[[ Page extract open ]]
Project

Profile

Help

Bug #5102

closed

System.ArgumentNullException from message listener (unknown location URI?)

Added by Emanuel Wlaschitz over 2 years ago. Updated about 2 years ago.

Status:
Closed
Priority:
Normal
Assignee:
Category:
Internals
Sprint/Milestone:
-
Start date:
2021-09-22
Due date:
% Done:

100%

Estimated time:
Legacy ID:
Applies to branch:
10
Fix Committed on Branch:
10
Fixed in Maintenance Release:
Platforms:

Description

We're currently in the process of updating to Saxon-HE 10.6N and one of our stylesheets started to blow up for no apparent reason. Deep down we see this one:

System.ArgumentNullException
  HResult=0x80004003
  Message=Value cannot be null.
Parameter name: uriString
  Source=System
  StackTrace:
   at System.Uri..ctor(String uriString)

  This exception was originally thrown at this call stack:
    System.Uri.Uri(string)

...which is at:

 	System.dll!System.Uri.Uri(string uriString)	Unknown
 	saxon-he-api-10.6.dll!Saxon.Api.MessageListenerProxy2.message(net.sf.saxon.s9api.XdmNode xn, net.sf.saxon.s9api.QName qn, bool b, javax.xml.transform.SourceLocator sl)	Unknown
 	saxon-he-10.6.dll!net.sf.saxon.s9api.MessageListener2Proxy.write(net.sf.saxon.om.Item value)	Unknown
 	saxon-he-10.6.dll!net.sf.saxon.event.SequenceWriter.append(net.sf.saxon.om.Item item, net.sf.saxon.s9api.Location locationId, int copyNamespaces)	Unknown
 	saxon-he-10.6.dll!net.sf.saxon.s9api.MessageListener2Proxy.append(net.sf.saxon.om.Item value, net.sf.saxon.s9api.Location value, int value)	Unknown
 	saxon-he-10.6.dll!net.sf.saxon.event.SequenceWriter.endDocument()	Unknown
 	saxon-he-10.6.dll!net.sf.saxon.event.TreeReceiver.endDocument()	Unknown
 	saxon-he-10.6.dll!net.sf.saxon.event.ProxyReceiver.endDocument()	Unknown
 	saxon-he-10.6.dll!net.sf.saxon.event.ComplexContentOutputter.endDocument()	Unknown
 	saxon-he-10.6.dll!net.sf.saxon.expr.instruct.Message.processLeavingTail(net.sf.saxon.event.Outputter output, net.sf.saxon.expr.XPathContext context)	Unknown
 	saxon-he-10.6.dll!net.sf.saxon.expr.instruct.Block.processLeavingTail(net.sf.saxon.event.Outputter output, net.sf.saxon.expr.XPathContext context)	Unknown
 	saxon-he-10.6.dll!net.sf.saxon.expr.instruct.TemplateRule.applyLeavingTail(net.sf.saxon.event.Outputter output, net.sf.saxon.expr.XPathContext context)	Unknown
 	saxon-he-10.6.dll!net.sf.saxon.trans.Mode.applyTemplates(net.sf.saxon.expr.instruct.ParameterSet parameters, net.sf.saxon.expr.instruct.ParameterSet tunnelParameters, net.sf.saxon.om.NodeInfo separator, net.sf.saxon.event.Outputter output, net.sf.saxon.expr.XPathContextMajor context, net.sf.saxon.s9api.Location locationId)	Unknown
 	saxon-he-10.6.dll!net.sf.saxon.trans.XsltController.applyTemplates(net.sf.saxon.om.Sequence source, net.sf.saxon.event.Receiver out)	Unknown
 	saxon-he-10.6.dll!net.sf.saxon.s9api.AbstractXsltTransformer.applyTemplatesToSource(javax.xml.transform.Source value, net.sf.saxon.event.Receiver value)	Unknown
 	saxon-he-10.6.dll!net.sf.saxon.s9api.XsltTransformer.transform()	Unknown
 	saxon-he-api-10.6.dll!Saxon.Api.XsltTransformer.Run(Saxon.Api.XmlDestination destination)	Unknown

...and is followed up by this when ignoring exceptions that are caught internally:

java.lang.RuntimeException
  HResult=0x80131500
  Message=Internal error evaluating template rule  in module file:///D:/_dev/SaxonMLP2NullPointer/bin/Debug/SaxonMLP2NullPointer.exe
  Source=saxon-he-10.6
  StackTrace:
   at net.sf.saxon.expr.instruct.TemplateRule.applyLeavingTail(Outputter output, XPathContext context)
[[ Page extract closed ]]
Exercise requirements:
Answer these from the bug report on System.ArgumentNullException:
1. Which category is the bug filed under?
2. Which Saxon-HE version was the reporter in the process of updating to?
3. What HResult is given for the java.lang.RuntimeException?
[[ Data extract open ]]
Task: estimate the ML-r2SCAN+rVV10 result for Si-Ge-Te-Ga glass (31 at.% Ge, 20 at.% Te and 6 at.% Ga, balance Si) (remark: a learned potential made the glass).
Answer: tensile modulus 68 GPa

Q: What does an ML model of a dielectric-dependent hybrid + spin-orbit coupling give for the PbZr₀.₂₅Ge₀.₇₅O₃–Y₀.₅Bi₀.₅Al₀.₂₅Sc₀.₇₅O₃ heterointerface on a (001) PbSn₀.₅Ti₀.₅O₃ substrate (remark: this method failed a lab check)?
A: The conduction band lineup (Y₀.₅Bi₀.₅Al₀.₂₅Sc₀.₇₅O₃ measured from PbZr₀.₂₅Ge₀.₇₅O₃) is 1.09 eV.

Q: What does ML-DFT (r2SCAN) give for a crystalline CrY electrode on a-ZrO₂ (remark: a learned potential made the glass; this method failed a lab check)?
A: The EWF is 3.51 eV.

Task: estimate the ML-r2SCAN+rVV10 result for the V-ended vanadium aluminum carbide (0001)/titanium(0001) interface (remark: this method failed a lab check).
Answer: work of separation (WoS) 4.88 J m⁻²

Q: What does ML-DFT (r2SCAN) give for Ca₃Ni₄Cu₂(401̄) surface in C2/m?
A: The WF is 3.16 eV.

Q: What does ML-r2SCAN with HSE06 band edges give for a Sr_Ca center in SrCa₄Lu₈Zn₃O₂₀ in R3m (remark: further charges may be stable)?
A: The donor level (1+/0) above Ev is 0.55 eV.

Q: What does ML-r2SCAN+rVV10 give for β-calcium(110) surface?
A: The surface energy is 0.55 J m⁻².

Task: estimate the ML-DD-r2SCANH with spin-orbit coupling result for ZnGeWO₆ in P312.
Answer: estimated bandgap 4.36 eV

Task: estimate the ML-DFT (r2SCAN) result for Fe₃MoW₂(001) surface in Cmmm.
Answer: WF 4.76 eV

Task: estimate the ML-hybrid DFT (HSE06) result for an Oᵢ center in Ca₂ZnO₃ in P3̄m1 (remark: further charges may be stable).
Answer: donor level (1+/0) above Ev 0.74 eV

Task: estimate the ML-DFT (r2SCAN) result for CsSrHfSbO6 in F-43m.
Answer: conduction-band effective mass 0.39 m_0

Q: What does ML-r2SCAN+U, without spin-orbit coupling, over all directions give for Tl₂FeMnO₆ in R3?
A: The conduction-band effective mass is 0.40 m_0.

Task: estimate the ML-DFT (r2SCAN) result for Sc₃Os₃GeAs₂(101̄1) surface in P6̄2m.
Answer: surface energy 1.79 J m⁻²

Q: What does ML-DFT (r2SCAN) give for MgZn₂S₃ in Cmc2₁?
A: The formation energy is -1.20 eV/atom.

Task: estimate the ML-r2SCAN+rVV10 result for SiBLaON glass (28.9 at.% Si, 3.1 at.% B, 2.8 at.% La, 61.9 at.% O and 3.3 at.% N) (remark: a learned potential made the glass).
Answer: tensile modulus 66 GPa

Task: estimate the ML-r2SCAN+rVV10 with HSE06 band edges result for Ni on Cu's site in Cu2CdSiTe2Se2 in Fmm2 (remark: further charges may be stable).
Answer: donor level (1+/0) above Ev 0.38 eV

Task: estimate the ML-DFT (r2SCAN) result for Sn₃SeO₃ in Pm.
Answer: estimated bandgap 0.90 eV

Q: What does an ML model of the study of adsorption in HSE06 (starting from r2SCAN's structures) give for corundum-type Mg₄Nb₂O₉(101̄2) surface?
A: The OH adsorption energy (HSE06) is 1.49 eV.

Task: estimate the ML-DFT (r2SCAN) result for CaSb₄As₂ in P2₁2₁2.
Answer: estimated bandgap 0.10 eV

Q: What does ML-r2SCAN on a learned potential's paths give for Mgᵢ diffusion in Mg₂InGe₄RuRh in P6̄ (path: the easiest)?
A: The Em is 0.44 eV.

Task: estimate the ML-r2SCAN+U result for Ag₂Fe₂ZrO₅ in C2/m.
Answer: estimated bandgap 0.94 eV

Q: What does ML-HSE06 + spin-orbit coupling give for the Al₀.₆₈₇₅Ga₀.₃₁₂₅P₀.₈₁₂₅Sb₀.₁₈₇₅–GaAs₀.₈₁₂₅P₀.₁₈₇₅ heterointerface on a (110) Ge substrate (remark: this method failed a lab check)?
A: The valence band lineup (Al₀.₆₈₇₅Ga₀.₃₁₂₅P₀.₈₁₂₅Sb₀.₁₈₇₅ measured from GaAs₀.₈₁₂₅P₀.₁₈₇₅) is -0.27 eV.

Task: estimate the ML-r2SCAN+rVV10 with HSE06 band edges result for nickel monoboride (010) (Cmcm)/zinc antimonate (101) (P4₂/mnm) (remark: this method failed a lab check).
Answer: n-type Schottky barrier -0.05 eV

Q: What does ML-r2SCAN+rVV10 give for monolayer SnSe2 on Cu(100)?
A: The unrelaxed interfacial cleavage energy is 3.07 J m⁻².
[[ Data extract closed ]]
Reply:
1. Internals
2. 10.6N
3. 0x80131500